Discussion in 'Economics' started by ShoeshineBoy, Mar 17, 2009.

  1. What are we thinking??? The Fed has now loaned out hundreds of billions to foreign treasuries. What position are we in to bail out foreign countries?

    Am I wrong or is this madness?


    http://www.huffingtonpost.com/2009/03/17/us-injecting-billions-int_n_175454.html

    For more than a year, the U.S. Federal Reserve System has been increasingly acting as the world's central bank, injecting hundreds of billions of dollars into foreign government treasuries in an effort to increase liquidity in those countries.
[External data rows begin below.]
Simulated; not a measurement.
{"formula": "Pd(NO3)2", "space_group": "P2_1/c", "property": "Bader charges", "method": {"name": "r²SCAN+rVV10, with Bader's analysis of the density", "program": "our DFT code", "known_error": "In our tests on over 100 crystals, our DFT code's and VASP's mean charges of an element differed by 0.01 e in the median, and by about 0.3 e at most, in perchlorates, where our DFT code's match a calculation with all the electrons."}, "notes": ["Sites are numbered by element in the order of the structure's list, and are given only where an element's atoms differ by 0.05 e or more.", "A Bader charge is not an oxidation state: in a salt it's usually smaller, and in an alloy it also counts how the atoms share the space.", "Our own script averages the atoms' charges, and gives any maximum of the density on a bond between two like atoms of a non-metal or metalloid to those atoms.", "The remaining notes are on the crystal's structure and ground state.", "In our tests on compounds of Rh, Ir, Pd, Pt or Au with oxygen or a halogen, the gap in r²SCAN+rVV10 was typically 30 to 50% narrower than HSE06's, which may itself be too wide."], "structure": {"cell": {"a": 4.61, "b": 5.93, "c": 8.138, "beta": 108.52}, "sites": [["Pd", "2a", 0, 0, 0], ["N", "4e", 0.2938, 0.1848, 0.3279], ["O", "4e", 0.031, 0.1935, 0.2099], ["O", "4e", 0.3315, 0.1919, 0.9614], ["O", "4e", 0.5014, 0.0684, 0.3171]], "relaxed_in": "r²SCAN+rVV10", "starting_structure": "a calculated one from the Materials Project"}, "values": {"mean_charges_e": {"Pd": 1.06, "N": 0.9, "O": -0.48}, "charges_of_unlike_sites_e": {"O1": -0.5, "O2": -0.5, "O3": -0.43}, "mean_basin_volumes_Å3": {"Pd": 16.5, "N": 5.5, "O": 12.8}}, "ground_state": {"method": "r²SCAN+rVV10", "program": "our DFT code", "energy_above_hull_meV_per_atom": 0, "magnetic_order": "none"}, "run_times": {"this_property": ["Our DFT code, r²SCAN+rVV10 single point with Bader charges (18 atoms, 200 k-points): 9 s on 16 vCPUs (AMD EPYC)."]}}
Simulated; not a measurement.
{"formula": "YSc3Se6", "space_group": "P2_1/m", "property": "electric field gradients and quadrupole couplings", "method": {"name": "r²SCAN", "program": "dft", "known_error": "In our tests on 74 crystals, 83 quadrupole couplings of various elements lay typically 10% from the measured ones, and within 25% four times in five, though small ones can be far off."}, "notes": ["The gradients are for atoms at rest. Vzz is the tensor's principal value of largest size. A coupling is the size of eQVzz/h, for the isotope's tabulated quadrupole moment Q (Stone, IAEA, INDC(NDS)-0833, 2021). A site's number counts its element's sites in the structure's order."], "caution": "Some of these results are doubtful; see the notes after them.", "structure": {"cell": {"a": 11.561, "b": 3.909, "c": 11.381, "beta": 112.37}, "sites": [["Y", "2e", 0.0491, 0.25, 0.2056], ["Sc", "2e", 0.1662, 0.25, 0.5957], ["Sc", "2e", 0.437, 0.25, 0.338], ["Sc", "2e", 0.7058, 0.25, 0.9802], ["Se", "2e", 0.1064, 0.25, 0.9684], ["Se", "2e", 0.3923, 0.25, 0.5616], ["Se", "2e", 0.4534, 0.25, 0.113], ["Se", "2e", 0.7418, 0.25, 0.757], ["Se", "2e", 0.7911, 0.25, 0.2385], ["Se", "2e", 0.9264, 0.25, 0.5878]], "relaxed_in": "r²SCAN", "starting_structure": "a calculated one from the Alexandria database"}, "values": {"sites": {"Y": {"Vzz_1e21_V_per_m2": 1.64, "asymmetry": 0.85}, "Sc1": {"Vzz_1e21_V_per_m2": 1.2, "asymmetry": 0.03, "Vzz_axis": "at 81° to its shortest bond (to Se)", "isotope": "45Sc", "quadrupole_coupling_size_MHz": 6.4, "highest_NQR_line_MHz": 1.37}, "Sc2": {"Vzz_1e21_V_per_m2": -1.15, "asymmetry": 0.15, "Vzz_axis": "along c (towards a neighbouring Se)", "isotope": "45Sc", "quadrupole_coupling_size_MHz": 6.12, "highest_NQR_line_MHz": 1.31}, "Sc3": {"Vzz_1e21_V_per_m2": 2.01, "asymmetry": 0.05, "Vzz_axis": "at 78° to its shortest bond (to Se)", "isotope": "45Sc", "quadrupole_coupling_size_MHz": 10.7, "highest_NQR_line_MHz": 2.29}, "Se1": {"Vzz_1e21_V_per_m2": -6.07, "asymmetry": 0.11}, "Se2": {"Vzz_1e21_V_per_m2": 3.85, "asymmetry": 0.28}, "Se3": {"Vzz_1e21_V_per_m2": 1.74, "asymmetry": 0.74}, "Se4": {"Vzz_1e21_V_per_m2": -5.61, "asymmetry": 0.03}, "Se5": {"Vzz_1e21_V_per_m2": 3.41, "asymmetry": 0.94}, "Se6": {"Vzz_1e21_V_per_m2": -4.7, "asymmetry": 0.12}}}, "ground_state": {"method": "r²SCAN", "program": "dft", "energy_above_hull_meV_per_atom": 38, "magnetic_order": "none"}, "notes_on_the_results": {"notes": ["Where the asymmetry is near 1, Vzz's sign and axis say little.", "The remaining notes are on the crystal's structure and ground state.", "At its size, the gap in r²SCAN is typically 20 to 40% too narrow, by our tests, and can be under half the real one."]}, "run_times": {"this_property": ["r²SCAN single point with electric field gradients (20 atoms, 90 k-points): 15 s on 16 vCPUs (AMD EPYC)."]}}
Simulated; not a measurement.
{"formula": "Sr5Sb3", "space_group": "P6_3/mcm", "property": "magnetic moments under pressure", "method": {"name": "r²SCAN+rVV10, from cells of slightly less and more volume with the shape and atoms relaxed, at 0 K", "program": "dft", "known_error": "In our tests of r²SCAN on three strongly magnetic metals, the net moment's fall with pressure was within 12% of the measured one in two of them, but three times too small in YFe₂, and in 29 crystals whose d ln m/d ln V was 1 or more, another meta-GGA found no magnetic order in half, and typically differed by a factor of two in the rest."}, "notes": ["The values leave out spin–orbit coupling.", "The remaining notes are on the crystal's structure and ground state.", "r²SCAN+rVV10 can give a metal moments that are too large, or that the real one lacks, and can choose the wrong order."], "caution": "The crystal's structure or ground state is in some doubt; see the notes after the results.", "structure": {"cell": {"a": 9.525, "c": 7.377}, "sites": [["Sr", "4d", "1/3", "2/3", 0], ["Sr", "6g", 0.2533, 0, 0.25], ["Sb", "6g", 0.6102, 0, 0.25]], "relaxed_in": "r²SCAN+rVV10", "starting_structure": "a calculated one from the Materials Project"}, "values": {"log_moment_slope_with_log_volume": -0.12, "hydrostatic_bulk_modulus_GPa": 32.0}, "ground_state": {"method": "r²SCAN+rVV10", "program": "dft", "energy_above_hull_meV_per_atom": 0, "magnetic_order": "ferromagnetic"}, "notes_on_the_results": {"notes": ["With 2% less and more volume (steps of 0.02 in ln V), and the shape and atoms relaxed, in the same magnetic order, the pressure changes by +0.67 and −0.61 GPa, which is a bulk modulus of 32.0 GPa. Each 1% of volume changes a by 0.21% and c by 0.58%.", "The integral of the spin density's size, which is 0.13 μB per atom, changes by +0.25% when squeezed and by −0.25% when stretched, so d ln m/d ln V is −0.12. The net moment changes by +0.004 and −0.004 μB per formula unit.", "The remaining notes are on the crystal's structure and ground state.", "The ground state's bands, in r²SCAN+rVV10, touch or overlap only slightly, and that functional can close a real gap."]}, "run_times": {"this_property": ["r²SCAN+rVV10 relaxation in a fixed cell, 5 runs (16 atoms, 189 k-points, spin-polarised): from 26 s (1 step) to 50 s (3 steps) on 16 vCPUs (AMD EPYC), summing to 3.3 min."]}}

    The foreign central banks have used the U.S. currency to bail out financial institutions within their borders. The Fed program links its balance sheet directly to the fates of foreign central banks at a time when they're on the ropes.

    The program has so far gone unreported in the mainstream media and is a major expansion of Federal Reserve involvement in the global economy. It represents a stark break from the prior role of the Fed, moving it into territory more traditionally occupied by the International Monetary Fund (IMF).

    The program puts both the Fed and the foreign central banks at increased risk. If the bailed-out banks can't repay the loans, the foreign central bank is still on the hook to the Fed. It would have to raise the money by selling debt -- which most Europeans are finding difficult today -- or raise taxes or cut spending, actions that further exacerbate the economic crisis. Or, the foreign central bank could default, leaving the U.S. holding a bag of foreign currency of plummeting value.

    The U.S. taxpayer has also bailed out foreign banks indirectly by pumping billions into American Insurance Group, which announced Sunday that it had forwarded that cash to counterparties that include foreign banks such as Societe Generale, Deutsche Bank, Calyon, Credit Suisse, the Royal Bank of Scotland and Barclays.

    "I'm concerned about Europe," Paul Krugman wrote in Monday's New York Times. "Actually, I'm concerned about the whole world -- there are no safe havens from the global economic storm. But the situation in Europe worries me even more than the situation in America."

    Meanwhile, European countries are still unable to sell joint bonds.

    The Fed program adds up to serious money. The most recent balance sheet released by the Fed shows that $314 billion U.S. dollars are currently doled out to foreign central banks under the foreign exchange program. That's down from a December peak of nearly $600 billion, as central banks have repaid some of the loans.